Proving Set Theorems Examples 1
We will now look at some more examples of Proving Set Theorems. Before we look at these examples, please recall the following implications as they are fundamentally important for writing up our proofs.
- If $A \subseteq B$ and $x \in A$ implies $x \in B$.
- $x \in A \cup B$ implies $x \in A$ or $x \in B$.
- $x \not \in A \cup B$ implies $x \not \in A$ and $x \not \in B$
- $x \in A \cap B$ implies $x \in A$ and $x \in B$.
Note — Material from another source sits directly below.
[-0.14, 6.404, 19.76], [3.855, 5.02, 19.676], [-5.713, 3.185, 20.569], [-1.725, 1.824, 20.554], [-2.521, 5.925, 20.642], [1.438, 4.566, 20.592], [6.263, 5.49, 21.326], [2.257, 6.896, 21.312], [3.03, 2.702, 21.341], [-0.942, 4.1, 21.377]]}, "structure_relaxed_in_r2scan": {"lattice_angstrom": [[6.377, 5.523, 0.0], [-7.971, 2.761, 0.0], [-2.474, 1.484, 36.438]], "species": ["Ti", "Ti", "Ti", "Ti", "Co", "Co", "Co", "Co", "Ga", "Ga", "Ga", "Ga", "Co", "Co", "Co", "Co", "Ti", "Ti", "N", "N", "Ti", "Ti", "N", "N", "N", "N", "Ti", "Ga", "Ga", "N", "Ga", "N", "Ga", "Ga", "Ga", "N", "N", "N", "N", "N", "Ga", "Ga", "Ga", "Ga", "Ga", "Ga", "Ga", "Ga", "N", "N", "N", "N", "N", "N", "N", "Ga", "Ga", "Ga", "Ga", "Ga", "Ga", "Ga", "N", "N", "N", "N", "N", "N", "N", "Ga", "Ga", "Ga", "Ga", "Ga", "Ga", "Ga", "N", "N", "N", "N", "N", "N", "N", "Ga", "Ga", "Ga", "Ga", "Ga", "Ga", "Ga", "N", "N", "N", "N", "N", "N", "N", "Ga", "Ga", "Ga", "Ga", "Ga", "Ga", "Ga", "N", "N", "N", "N", "N", "N", "N", "Ga", "Ga", "Ga", "Ga", "Ga", "Ga", "Ga", "N", "N", "N", "N", "N", "N", "N", "Ti", "Ga", "Ga", "Ga", "Ga", "Ga", "Ga", "N", "N", "N", "N", "N", "N", "N", "Ti", "Ti", "Ti", "Ti", "Co", "Co", "Co", "Co", "Ga", "Ga", "Ga", "Ga", "Co", "Co", "Co", "Co", "Ti", "Ti", "Ti", "Ti", "Co", "Co", "Co", "Co", "Ga", "Ga", "Ga", "Ga", "Co", "Co", "Co", "Co", "Ti", "Ti", "Ti", "Ti", "Co", "Co", "Co", "Co", "Ga", "Ga", "Ga", "Ga", "Co", "Co", "Co", "Co"], "cartesian_positions_angstrom": [[-1.654, 6.274, -14.336], [2.326, 4.892, -14.143], [-4.853, 3.518, -14.183], [-0.857, 2.116, -14.095], [-7.306, 3.041, -13.307], [-4.014, 5.729, -13.257], [-3.274, 1.727, -13.207], [0.051, 4.45, -13.003], [4.635, 5.262, -12.725], [1.547, 2.537, -12.592], [0.728, 6.819, -12.746], [-2.312, 3.993, -12.712], [-1.62, 6.323, -12.071], [2.482, 4.857, -11.484], [-5.078, 3.429, -11.354], [-0.363, 2.99, -10.812], [-3.09, 1.768, -10.789], [0.114, 0.177, -10.771], [-3.396, 3.63, -10.104], [1.746, 6.273, -10.073], [-3.406, 5.517, -10.714], [0.041, 5.487, -10.569], [-1.339, 1.301, -10.042], [-1.661, 6.504, -10.042], [3.182, 3.788, -9.93], [-6.303, 3.514, -9.85], [1.638, 2.652, -9.894], [1.646, 6.408, -8.148], [-3.236, 3.666, -8.168], [0.001, 5.542, -7.485], [-1.549, 0.996, -8.136], [-3.18, 5.504, -7.441], [-1.615, 6.46, -8.109], [3.268, 3.779, -8.022], [-6.337, 3.535, -7.953], [1.589, 2.752, -7.576], [3.25, 5.58, -7.415], [-4.737, 2.693, -7.391], [-0.031, -0.006, -7.404], [-1.636, 2.804, -7.431], [-0.161, 3.724, -8.279], [-4.761, 2.741, -5.476], [-3.185, 5.51, -5.505], [-1.596, 2.779, -5.516], [0.004, 5.52, -5.538], [-0.015, -0.005, -5.479], [1.581, 2.77, -5.566], [3.204, 5.544, -5.491], [-6.372, 3.691, -4.877], [3.181, 3.681, -4.88], [-3.186, 3.683, -4.84], [-1.591, 6.434, -4.855], [-1.589, 0.939, -4.842], [0.008, 3.684, -4.874], [1.592, 6.428, -4.847], [-6.377, 3.682, -2.917], [3.188, 3.682, -2.917], [-3.188, 3.682, -2.917], [-1.594, 6.443, -2.917], [-1.594, 0.92, -2.917], [0.0, 3.682, -2.917], [1.594, 6.443, -2.917], [-4.783, 2.761, -2.277], [-3.188, 5.522, -2.277], [-1.594, 2.761, -2.277], [0.0, 5.522, -2.277], [0.0, 0.0, -2.277], [1.594, 2.761, -2.277], [3.188, 5.522, -2.277], [-4.783, 2.761, -0.32], [-3.188, 5.522, -0.32], [-1.594,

- $x \not \in A \cap B$ implies $x \not \in A$ or $x \not \in B$
- $x \in A \setminus B$ implies $x \in A$ and $x \not \in B$.
- $x \not \in A \setminus B$ implies $x \not \in A$ or $x \in B$.
Example 1
Prove that $A \cup (B \cap C) \subseteq (A \cup B) \cap (A \cup C)$.
- Proof: $\Rightarrow$ If $A \cup (B \cap C) = \emptyset$ then we are done. If not, then let $x \in A \cup (B \cap C)$. Then $x \in A$ or $x \in B \cap C$. If $x \in A$ then $x \in A cup B$ and $x \in A cup C$ so $x \in (A \cup B) \cap (A \cup C)$ and we're done. If $x \in B \cap C$, then $x \in B$ and $x \in C$. So $x \in A$ or $x \in B$ and $x \in A$ or $x \in C$ so $x \in (A \cup B) \cap (A \cup C)$. Therefore $A \cup (B \cap C) \subseteq (A \cup B) \cap (A \cup C)$.
Example 2
Let $S := \{ x \in \mathbb{R} : x^2 > x + 6 \}$ and let $T := \{ x \in \mathbb{R} : x > 3 \: \mathrm{or} \: x < -2 \}$. Prove that $S = T$.
This example is different from our past examples, but we will tackle it on in the same approach.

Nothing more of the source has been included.